During one practice mid-season, the head coach and I walked onto the field without a plan and ended the practice feeling like 50% of the time was wasted. The kids felt the same way too.
A few weeks later, we were short 4 players for a game and scrambled every time we had to substitute kids in because we didn’t bring a roster. If we were prepared, we would have worked out the positions and quarters in advance so that the kids had clear instructions. Instead, we created chaos and what should have been an easy win ended as a tie.
In our worst loss, we had 5 penalties called on us. It was embarrassing because some of the calls were based on rules we didn’t know. Our team got more and more frustrated with each mistake and the game spiraled out of control in favor of the opposing team. Had we studied the rules, we would have relayed them to the team during practices.
As a leader, be prepared every day.

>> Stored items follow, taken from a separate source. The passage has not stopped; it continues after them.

Simulation summary

Li$_5$OP (Pnma) by the RPA on the volume (on PBEsol's orbitals) => V$_{RPA}$ 11.55 A^3/atom
Li2MgF4 (Imma) by the RPA on the volume (on PBEsol's orbitals) => V$_{RPA}$ 10.06 A^3/atom
LiCuO2 (C2/m) by the RPA on the volume (on PBEsol's orbitals) => V$_{RPA}$ 9.43 A^3/atom
BaThAt6 (#148) by the RPA on the volume (on PBEsol's orbitals) => V$_{RPA}$ 50.83 A^3/atom
AgAt$_2$Fr (P4/nmm) by the RPA on the volume (on PBEsol's orbitals) => V$_{RPA}$ 44.93 A^3/atom
Li$_{14}$O$_{13}$Si$_3$ (C2) by the RPA on the volume (on PBEsol's orbitals) => V$_{RPA}$ 9.28 A^3/atom
Be$_2$PdS$_3$ (P$\bar{4}$m2) by the RPA on the volume (on PBEsol's orbitals) => V$_{RPA}$ 15.70 A^3/atom
Ca$_2$N$_3$P (Cmce) by the RPA on the volume (on PBEsol's orbitals) => V$_{RPA}$ 12.59 A^3/atom
At$_2$CsRb (R$\bar{3}$m) by the RPA on the volume (on PBEsol's orbitals) => V$_{RPA}$ 56.09 A^3/atom
CsSn$_2$Te$_6$Tl (P1) by the RPA on the volume (on PBEsol's orbitals) => V$_{RPA}$ 42.59 A^3/atom
antifluorite Na$_2$O by the RPA on the volume (on PBEsol's orbitals) => V$_{RPA}$ 14.11 A^3/atom [lab value: volume 14.25 Å³/atom (diffraction)]
cubic Rb3Sb (Fm-3m) by the RPA on the volume (on PBEsol's orbitals) => V$_{RPA}$ 41.84 A^3/atom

Calculated properties

* monoclinic Pd2CuSn [P21/m, #11]: PET-MAD-S 1.6 (machine-learned potential) energy of formation -0.3 eV per atom
* rhombohedral CuInO2 [R3m, #160]: r²SCAN (remark: doubtful: it includes the strain energy of another functional's geometry) energy of formation -1.0 eV per atom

Task: estimate the r2SCAN result for CsCN₅ in P2₁/c.
Answer: averaged Cs self-IFC 28 N/m, averaged C self-IFC 801 N/m and averaged N self-IFC 570 N/m

Task: estimate the r2SCAN result for pyrite cobalt disulfide.
Answer: averaged Co self-IFC 163 N/m and averaged S self-IFC 177 N/m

Simulation summary

crystal	space group	case	functional	remark	log₁₀ D_tr of F in the defect-free crystal at 800 K (uMLIP-MD, value or upper bound) [cm²/s]	base-10 logarithm of the fluorine ionic conductivity (or its upper limit) in the pristine crystal at 800 K from molecular dynamics with a universal interatomic potential [S/cm]
BiZrF7 (bismuth zirconium fluoride)	P21	element: F, temperature: 800, vacancies: 0	PET-MAD, by classical dynamics	an upper limit	-7.38	-2.52
perovskite KZnF3	-	element: F, temperature: 800, vacancies: 0	PET-MAD, by classical dynamics	an upper limit	-8.29	-3.29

Ask yourself (1) What needs to happen so that the team wins today? and (2) What do I have to do to help each person be successful? Successful entrepreneurs either rise early or work late preparing for the day ahead. Preparation is fundamental to success.
7. Be tough
Roughly half of our team had never played soccer before, so we thought we would focus on letting them have fun. What I observed watching the winning coaches was a different approach: they were tough. They made the team show up early. Players that messed up, got called out. Players that goofed off, ran laps. In fact, the coaches’ toughness was proportional to the ranking of the teams at the end of the season.

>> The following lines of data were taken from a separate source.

Formula; Symmetry; Case; Functional; Remark; Result; measured
MoO4Pt; Cmmm; Vac_O (q = 0) defect (next to 1 Mo and 2 Pt), 24-atom supercell; PBEsol; -; "mean outward shift of the defect site's first shell of neighbours -0.044 Å; largest shift of a host atom 0.177 Å"; -
BiSbSeTe2; -; Ti_Bi defect in a sheet, 1-in-4 replacement; SevenNet-0 (machine-learned potential); -; substitution energy -1.69 eV; -
bct Sn; I4/mmm; -; PBE; -; "density of states within about 0.2 eV of the Fermi level 0.539 states/eV per atom; mean Fermi velocity 14.89 10⁵ m/s"; -
(010) ordered Sc0.5In0.5N surface; C2/m; 4.9-Å-thick slab; PBE; -; surface energy 2.14 J/m2; -
(100) B2CoW2 surface; Immm; 9.5-Å-thick slab; PBEsol; -; surface energy 4.23 J/m2; -
(001) cubic cobalt diselenide surface; Pa-3; 8.8-Å-thick slab; PBE; -; "density of states within about 0.2 eV of the Fermi level 0.482 states/eV per atom; spin polarisation near the Fermi level -6.91 %; largest spin moment on one atom 0.713 μB"; -
ordered Rb0.5Li0.5CuTe; P-3m1; Te_Cu (q = 0) defect, 24-atom supercell; PBE; -; "mean outward shift of the defect site's first shell of neighbours -0.023 Å; largest shift of a host atom 0.480 Å"; -
ordered Sn0.5Ge0.5; P63/mmc; -; r²SCAN+SOC; -; "density of states within about 0.2 eV of the Fermi level 0.483 states/eV per atom; mean Fermi velocity 11.19 10⁵ m/s"; -
Y2Sc2Si3; P-6m2; Sb substituting for Si (8-fold site), 1 in 12; PBEsol; -; "lattice constant a 4.635 Å; lattice constant c 9.532 Å; mean distance from the doped site to its 8 nearest neighbours 3.088 Å; change in volume per atom 3.070 %"; -
(0001) hcp iron surface; P63/mmc; 3.8-Å-thick slab; PBEsol; doubtful; surface energy 3.16 J/m2; Fe (bcc, Im-3m): mean surface energy = 2.1 J/m²
BiI6La; -; Vac_Bi (q = 0) defect in a sheet, 32-atom cell, chemical potentials of the pure elements; PBE; -; formation energy 4.22 eV; -
Al2Ru; Fm-3m; -; PBE; -; "density of states within about 0.2 eV of the Fermi level 0.399 states/eV per atom; mean Fermi velocity 7.829 10⁵ m/s"; -
(010) Al4NbTi surface; Amm2; 5.9-Å-thick slab; PBE; -; density of states within about 0.2 eV of the Fermi level 0.767 states/eV per atom; -
ordered SnS0.5Se1.5; Pm; -; PET-MAD-S 1.6+D3(BJ) (machine-learned potential); -; volume 25.3 Å³/atom; -
InNZr2; P63/mmc; -; r2SCAN; -; density of states within about 0.4 eV of the Fermi level 0.392 states/eV per atom; -
ordered Ge2Sn0.5Si0.5N4; Pm; -; PBE0; -; theoretical band gap 3.87 eV; -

Now, I have no problem being tough on my own children. I subscribe to another Jack Welch philosophy, “kick them in the pants and then give them a hug.” I was just reluctant about treating someone else’s kid that way because they may end up hating the sport if they don’t understand my motivation.
We ended the season losing all but 3 games. If the kids were able to do it all over again, I believe that each one of them would have traded getting yelled at a few times or made to run laps knowing it would translate to a few more wins. Why? Because losing is NOT fun!
As a leader, set high expectations, push your team, and demand that everyone gives their best. In the end, the tough love approach will produce results and your team will thank you for helping them become the best they could be. And if winning isn’t a priority to them, they shouldn’t be on your team.
The Bottom Line
Leaders create the stage for a team to be successful. You have to coach the team with simple, repetitive messaging that drives home the behaviors and actions needed to succeed. You have to understand the composition of a team, keep everyone engaged in the mission, reward players for their contributions, and remove the players that are harming the team. You have to prepare for each day and have a playbook that details processes and scripts that help your team achieve success. You have to be tough, set the bar high, push people to bring their best every day, and hold them accountable with clear rewards and penalties. Regardless of how a leader makes people feel, being part of a losing team is no fun. Just about everyone prefers to be part of a team that is winning in achieving its mission!
P.S. I finished writing this article while at an M&A association conference in Denver, CO where the ABC team won “Top M&A Firm” for the second year in a row. Perhaps my first year coaching soccer wasn’t great but this is my 15th year in the M&A business. One bonus lesson is that success comes over time with consistent hard work and practice!